Even now, behold, my witness is in heaven, and he who testifies for me is on high. - Job 16:19
In chapter 16 of the book of Job, Job is in a terrible spot. He’s suffering greater than most of us could bear. His friends are now standing by his side condemning him for his lack of faith, his sin, and a hundred other reasons they can think of that they are certain has led to this suffering. Job finds himself family-less, friend-less, health-less, money-less, respect-less, and everything else-less. He has nothing. But he has God.
The reason Job can endure the suffering is because he knows who God is. Therefore, he knows himself. The Lord calls him blameless in chapter 1. Of course Job can’t be blameless according to the law because no one is. So how is he blameless? I think Job 16:19 tells us how. In the aftermath of the assault on his character at the hands of his friends, Job comforts himself by asserting that he has One who stand for him in heaven. While all the evidence seems contradictory, his faith tells him that God is for him, not against him – “Even now, behold, my witness is in heaven, and he who testifies for me is on high.”

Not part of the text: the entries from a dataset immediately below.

## AuNiO2 in R-3m
DFT (r2SCAN) results
electronic density of states near the Fermi level (within about 0.4 eV): 0.450 states/eV per atom
spin polarisation in the vicinity of the Fermi level: 67.15 %
maximum site-projected spin moment: 1.131 μB

## HfTiW4N2 in P21/m, SL with (m, n) = (2, 2)
TM results
remark: doubtful: it includes the strain energy of another functional's geometry
E_f: -0.81 eV atom⁻¹

## Ti4NiPt in P4/mmm, SL with (m, n) = (1, 1)
EV93 results
electronic density of states near the Fermi level (within about 0.4 eV): 0.811 states/eV per atom

## Pb2HfZrO6 in Amm2, 2 + 2 superlattice
DFT (PBEsol) results
E_f: -2.55 eV atom⁻¹

## BaSrMg2Co2Ga4 in P4/mmm, SL with (m, n) = (2, 2)
SOGGA results
E_f: -0.27 eV atom⁻¹

## Mo2Pd3Au3 in Pmmm, SL with (m, n) = (1, 1)
PET-OMat-S (machine-learned potential) results
volume per atom: 16.1 Å³/atom

## HfZrZnN in C2/m, 2 + 2 superlattice
hybrid DFT (HSE06) results
remark: doubtful: it includes the strain energy of another functional's geometry
E_f: -1.07 eV atom⁻¹

## CoSi in Pmmn
DFT (LDA) results
electronic density of states near the Fermi level (within about 0.4 eV): 0.748 states/eV per atom
spin polarisation in the vicinity of the Fermi level: -1.03 %
maximum site-projected spin moment: 0.236 μB

## TiNbPd4Al2 in P-3m1, SL with (m, n) = (2, 2)
DFT (r2SCAN) results
crystallographic density Dx: 8.072 g/cc
avg. NN distance rNN: 2.594 Å
lattice parameter a: 4.226 Å
length of lattice vector c: 16.50 Å
mean Nb–neighbor distance (8 nearest neighbors): 2.787 Å
mean Ti–neighbor distance (8 nearest neighbors): 2.784 Å

## Mg3ZnSe2S2 in Cmm2, SL with (m, n) = (1, 1)
DFT (r2SCAN) results
optical transition energy (median): 6.991 eV

## PbFCl-type BaFI
DFT (PBEsol) results
E_f: -3.04 eV atom⁻¹

## HfTiAg2 in P21/m, 2 + 2 superlattice
DFT (PBEsol) results
E_f: -0.07 eV atom⁻¹

## BaPdAgBiSb in P4/nmm, SL with (m, n) = (1, 1)
DFT (r2SCAN) results
volume per atom: 26.7 Å³/atom

## NaBC in P63/mmc
DFT (LDA) results
calculated energy gap: 0.74 eV

## LaScW2Fe2 in Pmna, SL with (m, n) = (2, 2)
PBEsol+DMFT results
calculated energy gap: 0.00 eV

## BeAl2Te4 in I-4
DFT (r2SCAN) results
remark: doubtful
electron effective mass: 1.20 m0

## In2Se in R-3m
optB86b-vdW results
electronic density of states near the Fermi level (within about 0.4 eV): 0.332 states/eV per atom

## PtMn4 in I4/m
PET-OMat-S (machine-learned potential) results
remark: not the ground state
volume per atom: 12.8 Å³/atom

## CoAg2NiAl4 in Pmmm
hybrid DFT (HSE06) results
remark: doubtful: it includes the strain energy of another functional's geometry
E_f: -0.34 eV atom⁻¹

## Sr2Cu2AlGaN2 in P21/m, SL with (m, n) = (2, 2)
PBEsol+D3(BJ)-ATM results
electronic density of states near the Fermi level (within about 0.4 eV): 0.280 states/eV per atom

## Ti3V3MoFe in R-3, SL with (m, n) = (2, 2)
v2-sregTM results
electronic density of states near the Fermi level (within about 0.4 eV): 1.202 states/eV per atom

## PtAuNiGa in P4/mmm, SL with (m, n) = (2, 2)
optB88-vdW results
remark: doubtful: it includes the strain energy of another functional's geometry
E_f: -0.16 eV atom⁻¹

## Pb2Hg2S3Se in R3m
DFT (PBEsol) results
calculated energy gap: 0.00 eV

## Ni4CuAgPb2 in Pmm2, SL with (m, n) = (1, 1)
MACE-MPA-0 (machine-learned potential) results
compression modulus: 103 GPa

## ZrSe2 in R3m
hybrid DFT (HSE06) results
calculated energy gap: 0.58 eV
experimental value: ZrSe2 (C6 (CdI2 type), P-3m1): optical gap 1.2 eV (298 K)

## Fe2CoGa4 in I4/mmm
DFT (LDA) results
calculated energy gap: 0.00 eV

## Li4ReWS6 in R32, SL with (m, n) = (2, 2)
DFT (r2SCAN) results
electronic density of states near the Fermi level (within about 0.4 eV): 0.450 states/eV per atom

## MoTeSeF in P2/m, SL with (m, n) = (1, 1)
SCAN+rVV10 results
remark: doubtful: the cells may differ in a second way, such as a distortion that only some of them made, so their differences needn't come from the stated change
electronic density of states near the Fermi level (within about 0.4 eV): 0.400 states/eV per atom

## Hf2InC in R-3m
WC results
electronic density of states near the Fermi level (within about 0.4 eV): 0.279 states/eV per atom

## BaAu2AlGa in Pmm2, SL with (m, n) = (1, 1)
DFT (r2SCAN) results
remark: doubtful
absorption index k at 589 nm: 3.971

## Ti3Te2Se in R32
WC results
remark: doubtful: it includes the strain energy of another functional's geometry
E_f: -0.84 eV atom⁻¹

## SnSe2 in I-42d
DFT (r2SCAN) results
crystallographic density Dx: 4.723 g/cc
avg. NN distance rNN: 2.548 Å
lattice parameter a: 6.083 Å
length of lattice vector c: 10.52 Å
mean Sn–neighbor distance (4 nearest neighbors): 2.548 Å
experimental value: SnSe2 (trigonal, P-3m1): density 6.01 g/cm³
{"formula": "Pbam Ca2SnO4(010) on Fm-3m CeO2(111)", "xc": "r2SCAN+rVV10", "work of separation [J/m²]": 1.52, "shortest distance across [Å]": 2.07, "interface dipole [eV]": 0.853}
{"formula": "cubic GaAs(110)/orthorhombic ScAlN₂(010) [wurtzite (10-10)] junction, lattice match 2", "xc": "r2SCAN+rVV10", "work of separation [J/m²]": 1.32, "shortest distance across [Å]": 1.94, "interface dipole [eV]": 2.77}
{"formula": "Mn5Si3-type Y₅Si₃(0001)/trigonal La₂O₂S(0001) junction", "xc": "r2SCAN+rVV10", "remark": "this method failed a lab check: work of separation", "work of separation [J/m²]": 1.32}
{"formula": "P63mc CdSe(10-10) on F-43m CdTe(110)", "xc": "r2SCAN+rVV10", "work of separation [J/m²]": 0.259, "shortest distance across [Å]": 2.79, "interface dipole [eV]": 0.321}
{"formula": "hexagonal Ti(10-10)/rhombohedral AgScO₂(01-12) junction", "xc": "r2SCAN+rVV10", "remark": "this method failed a lab check: work of separation", "work of separation [J/m²]": 3.35}
{"formula": "B1 NdSb(100)/tetragonal SnO₂(100) junction", "xc": "r2SCAN+rVV10", "remark": "this method failed a lab check: work of separation", "work of separation [J/m²]": 0.967}
{"formula": "cubic Ca(111)/rhombohedral Ti₂O₃(0001) junction", "xc": "r2SCAN+rVV10", "work of separation [J/m²]": 2.28, "shortest distance across [Å]": 2.20, "contact potential [eV]": -0.736}
{"formula": "rhombohedral Ba₃As₂O₈(0001)/foordite SnNb₂O₆(100) junction", "xc": "r2SCAN+rVV10", "work of separation [J/m²]": 0.595, "shortest distance across [Å]": 2.15, "interface dipole [eV]": -1.38}
{"formula": "P63/mmc BN(0001) on F-43m SiGe(110), fit 2", "xc": "r2SCAN+rVV10", "work of separation [J/m²]": 0.268, "shortest distance across [Å]": 3.44, "interface dipole [eV]": -0.336}
{"formula": "I4/mcm CuAl2(211) on F-43m AlSb(100), fit 2", "xc": "r2SCAN+rVV10", "remark": "this method failed a lab check: work of separation", "work of separation [J/m²]": 1.23}
{"formula": "cubic YPt₃(111)/NaCl-type LiI(100) junction", "xc": "r2SCAN+rVV10", "remark": "this method failed a lab check: work of separation", "work of separation [J/m²]": 0.811}
{"formula": "Fddd TiSi2(111) on Pnma MoO3(100)", "xc": "r2SCAN+rVV10", "remark": "this method failed a lab check: work of separation", "work of separation [J/m²]": 1.15}
{"formula": "cubic RuAl(100)/cubic GaN(100) junction", "xc": "r2SCAN+rVV10", "remark": "this method failed a lab check: work of separation", "work of separation [J/m²]": 5.16}
{"formula": "cubic KMgF₃(100)/cubic Ge(100) junction", "xc": "r2SCAN+rVV10", "work of separation [J/m²]": 0.512, "shortest distance across [Å]": 2.54, "interface dipole [eV]": -0.898}
{"formula": "P63/mmc Co(10-10) on Pnma PtSi(101)", "xc": "r2SCAN+rVV10", "work of separation [J/m²]": 3.86, "shortest distance across [Å]": 2.20, "contact potential [eV]": -0.300}
{"formula": "P3121 GeO2(10-10) on I-42d CuBS2(103)", "xc": "r2SCAN+rVV10", "work of separation [J/m²]": 1.09, "shortest distance across [Å]": 1.33, "interface dipole [eV]": 1.23}
{"formula": "hexagonal Sr(10-11)/orthorhombic ZrPtGe(001) junction", "xc": "r2SCAN+rVV10", "work of separation [J/m²]": 2.14, "shortest distance across [Å]": 2.81, "contact potential [eV]": -2.16}
{"formula": "face-centered cubic Pd(111)/tetragonal Pt₂Si(101) junction, lattice match 4", "xc": "r2SCAN+rVV10", "work of separation [J/m²]": 3.00, "shortest distance across [Å]": 2.47, "contact potential [eV]": 0.350}
{"formula": "orthorhombic CaTiO₃(100)/tetragonal CuGaS₂(110) junction", "xc": "r2SCAN+rVV10", "work of separation [J/m²]": 1.05, "shortest distance across [Å]": 1.90, "interface dipole [eV]": -1.35}
{"formula": "F-43m ZnSe(110) on P-3m1 BaMg2Bi2(10-11)", "xc": "r2SCAN+rVV10", "work of separation [J/m²]": 0.468, "shortest distance across [Å]": 2.60, "interface dipole [eV]": 1.01}
{"formula": "cubic LaPt₂(100)/cubic CdS(100) junction", "xc": "r2SCAN+rVV10", "remark": "this method failed a lab check: work of separation", "work of separation [J/m²]": 1.92}
{"formula": "α-CaF₂(110)/cubic pyrochlore Ca₂Nb₂O₇(110) junction", "xc": "r2SCAN+rVV10", "work of separation [J/m²]": 0.990, "shortest distance across [Å]": 2.11, "interface dipole [eV]": -0.907}
{"formula": "hexagonal Sr(10-10)/monoclinic Pd₅B₂(201) junction, lattice match 3", "xc": "r2SCAN+rVV10", "work of separation [J/m²]": 2.45, "shortest distance across [Å]": 2.81, "contact potential [eV]": -2.02}
{"formula": "R-3m Sb(0001) on F-43m ZnS(110)", "xc": "r2SCAN+rVV10", "remark": "this method failed a lab check: work of separation", "work of separation [J/m²]": 0.315}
Calculated properties

ordered Mg0.5Zn0.5O in No. 160, (11-20) surface, 6.5 Å thick layer
functional: GGA-PBE
surface energy: 1.09 J/m2

Sb2TeSe in P3m1, Cl substituting for Se (site 1 of 3), 1 in 12
functional: r2SCAN+D4
remark: doubtful
substitution energy: 0.08 eV

Ti2TaVGe2Si6 in C2
functional: TPSS
density of states within about 0.4 eV of the Fermi level: 0.323 states/eV per atom

CoNaOTe in No. 160
functional: SevenNet-l3i5 (machine-learned potential)
shear modulus (Hill average): 12.70 GPa
Young's modulus (Hill average): 35.25 GPa
elastic constant C11: 97.74 GPa
elastic constant C12: 79.48 GPa
elastic constant C13: 38.12 GPa
elastic constant C33: 43.99 GPa

CsCl-type CsBr in Pm-3m
functional: PBEsol+D3
volume: 38.1 Å³/atom

MoReSe4 in No. 8
functional: PBE+D3(BJ)
density of states within about 0.2 eV of the Fermi level: 0.414 states/eV per atom

AlGaInN6Sc3 in No. 8
functional: MACE-MPA-0 (machine-learned potential)
bulk modulus: 196 GPa

Be2CoMn in No. 225, (110) surface, 5.6 Å thick layer
functional: GGA-PBEsol
mean distance to the nearest neighbour: 2.235 Å
distance between the film's outermost nuclei: 3.783 Å
shortest distance between two atoms: 2.207 Å

aluminum nitride, (10-10) surface, 8.1 Å thick layer
functional: HSE06@PBE
electron affinity: 2.77 eV
experimental value: AlN (P63mc): electron affinity = 1.9 eV

Ba3O7Zr2 in No. 139, chlorine-for-oxygen substitution (Cl_{O}) (site 1 of 3), 1-in-14 replacement
functional: GGA-PBEsol
lattice constant c: 21.51 Å
mean distance from the doped site to its 2 nearest neighbours: 2.436 Å
change in volume per atom: 4.983 %

AuMn in No. 221, neutral manganese vacancy defect (v_{Mn}), 32-atom host supercell
functional: r²SCAN
density of states within about 0.4 eV of the Fermi level: 0.430 states/eV per atom
spin polarisation near the Fermi level: -1.34 %
net spin moment of the cell: 4.251 μB
largest spin moment on one atom: 4.196 μB

ordered Na0.5Li0.5Ta0.5Nb0.5O3 in No. 146
functional: r²SCAN
formation energy: -2.87 eV/atom

cubic barium stannate in No. 221
functional: GGA-PBEsol
shear modulus (Hill average): 96.71 GPa
Young's modulus (Hill average): 238.8 GPa
elastic constant C11: 283.9 GPa
elastic constant C12: 83.06 GPa
elastic constant C44: 94.32 GPa
Poisson's ratio (Hill average): 0.235
experimental value: shear modulus = 99.9 GPa (ceramic, 298 K, 95% dense), Young's modulus = 244 GPa (cubic, ceramic, 298 K, about 95% dense), Poisson's ratio = 0.22 (cubic, ceramic, 298 K, about 95% dense, derived from measured E and G)

ordered LiZnAs0.25P0.75 in No. 215
functional: LAK
remark: doubtful: it includes the strain energy of another functional's geometry
energy of mixing from LiZnP and LiZnAs in the F-43m structure: 3.436 meV/atom

corundum-type indium oxide in No. 167, (0001) surface, 9.8 Å thick layer
functional: WC
calculated band gap: 1.33 eV
experimental value: bulk In2O3 (corundum (α), R-3c): optical gap = 3.7 eV

copper, slab model of the (111) surface, ~10 Å thick, outermost Cu replaced by Pd
functional: r²SCAN
work function: 5.17 eV

ordered Zr0.5Ti0.5S3 in No. 6, free-standing 2D crystal, thickness of 2 layers
functional: PBE+D3(BJ)
remark: doubtful
ionization potential: 5.77 eV

ordered Hf0.8Ti0.2C in No. 12
functional: vdW-DF-cx
density of states within about 0.4 eV of the Fermi level: 0.154 states/eV per atom

ordered PtSSe0.75Te0.25 in No. 1, neutral platinum-on-sulfur antisite (Pt_{S}) (site 2 of 4), relative to the pure elements, supercell of 24 atoms
functional: rev-vdW-DF2
formation energy: 0.98 eV

L10 NiPt, (110) surface, 3.8 Å thick layer
functional: WC
magnetic moment: 0.62 μB/atom

In3Y, slab model of the (111) surface, ~10 Å thick, outermost In replaced by Mg
functional: GGA-PBE
work function: 3.54 eV

costibite cobalt antimony sulfide, (100) surface, 9.1 Å thick layer
functional: GGA-PBEsol
density of states within about 0.2 eV of the Fermi level: 0.697 states/eV per atom

titanium monosulfide in No. 187, (11-20) surface, 8.2 Å thick layer
functional: GGA-PBE
mean distance to the nearest neighbour: 2.429 Å
distance between the film's outermost nuclei: 6.902 Å
shortest distance between two atoms: 2.399 Å

wurtzite InN in P63mc, (11-20) surface, 7.1 Å film
functional: HSE06+D3(BJ)
electron affinity: 4.62 eV
experimental value: InN (P63mc): electron affinity = 5.7 eV

1T-hafnium disulfide, free-standing 2D crystal, thickness of 5 layers
functional: LDA
electron affinity: 5.54 eV

TiAsCl in P3m1, under -1% of biaxial strain in the (0001) plane
functional: PBE+D3(BJ)
lattice constant a: 3.422 Å
lattice constant c: 5.921 Å

Ta3NbS7Se in P3m1, I substituting for Se, 1 in 4
functional: PBE+D3(BJ)
substitution energy: -0.05 eV

GaN6Sc5 in No. 164, carbon-for-nitrogen substitution (C_{N}) (site 3 of 3), C doping level: 16.7%
functional: HSE06
remark: doubtful
net spin moment of the cell: 0.200 μB
largest spin moment on one atom: 0.094 μB

B8LuY in No. 26
functional: GGA-PBEsol
density: 5.950 g/cm³
mean distance to the nearest neighbour: 1.875 Å
lattice constant a: 3.964 Å
lattice constant b: 7.024 Å
lattice constant c: 7.024 Å
mean distance from Y to its 18 nearest neighbours: 2.788 Å

ordered Al0.5Ga0.5P in No. 115
functional: SCAN
volume: 20.5 Å³/atom

ordered PbTe0.25S0.25Se0.5 in No. 139
functional: GGA-PBEsol
remark: doubtful: the cell and its end members may not have kept one structure
energy of mixing from Pb2SSe and Pb2TeSe in the P4/mmm structure: 7.996 meV/atom

CaCuO2 in No. 123, neutral calcium vacancy defect (v_{Ca}), relative to the pure elements, supercell of 32 atoms
functional: GGA-PBEsol
formation energy: 7.14 eV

Job understands the gospel of grace. In the midst of his deep suffering, when he had nothing else, when everything he’d known had been taken from him, he didn’t turn against God. He didn’t blame God. His suffering didn’t cause him to abandon his faith but rather served to strengthen it. When no one else was for him, Job looked to the heavens and saw a mighty God standing as witness to his suffering and testifying to the grace that he had poured out on him that indeed made him blameless. Job wasn’t a sinless man. No one outside of Jesus can ever attain that. But Job was a faithful man of God and that faith in the goodness and glory of God sustained him when all else was failing.
This verse foreshadows what all believers would later be able to claim in the person and work of Jesus. Job probably didn’t know Jesus’ name. But that doesn’t mean that Jesus wasn’t that witness in heaven. It doesn’t mean Jesus didn’t stand before the congregation in heaven and sing his praise. Jesus wasn’t ashamed to call Job his brother. Jesus is the very reason for Job’s blamelessness. The author of Hebrews affirms it for us when he says, “we have a great high priest who has passed through the heavens, Jesus, the Son of God, let us hold fast our confession. For we do not have a high priest who is unable to sympathize with our weaknesses, but one who in every respect has been tempted as we are, yet without sin. Let us then with confidence draw near to the throne of grace, that we may receive mercy and find grace in time of need.”
Let all those who suffer cling to Christ as their defender. Let all those who suffer cling to Christ as their witness. Let all those who suffer cling to Christ as their Great High Priest. He is sympathetic to our needs. He understands. When all else fails, when everything and everyone has let you down, when life is absolutely killing you, cling to Jesus and through him draw near to God. We are blameless because our Savior died on a cross to save us from our sinful guilt and gave his blamelessness to us. Job’s position in God’s sight didn’t change as he went from prosperous to destitute to prosperous again but rather stayed in his grace and found himself justified in God’s sight because of his Great High Priest. O, praise Him!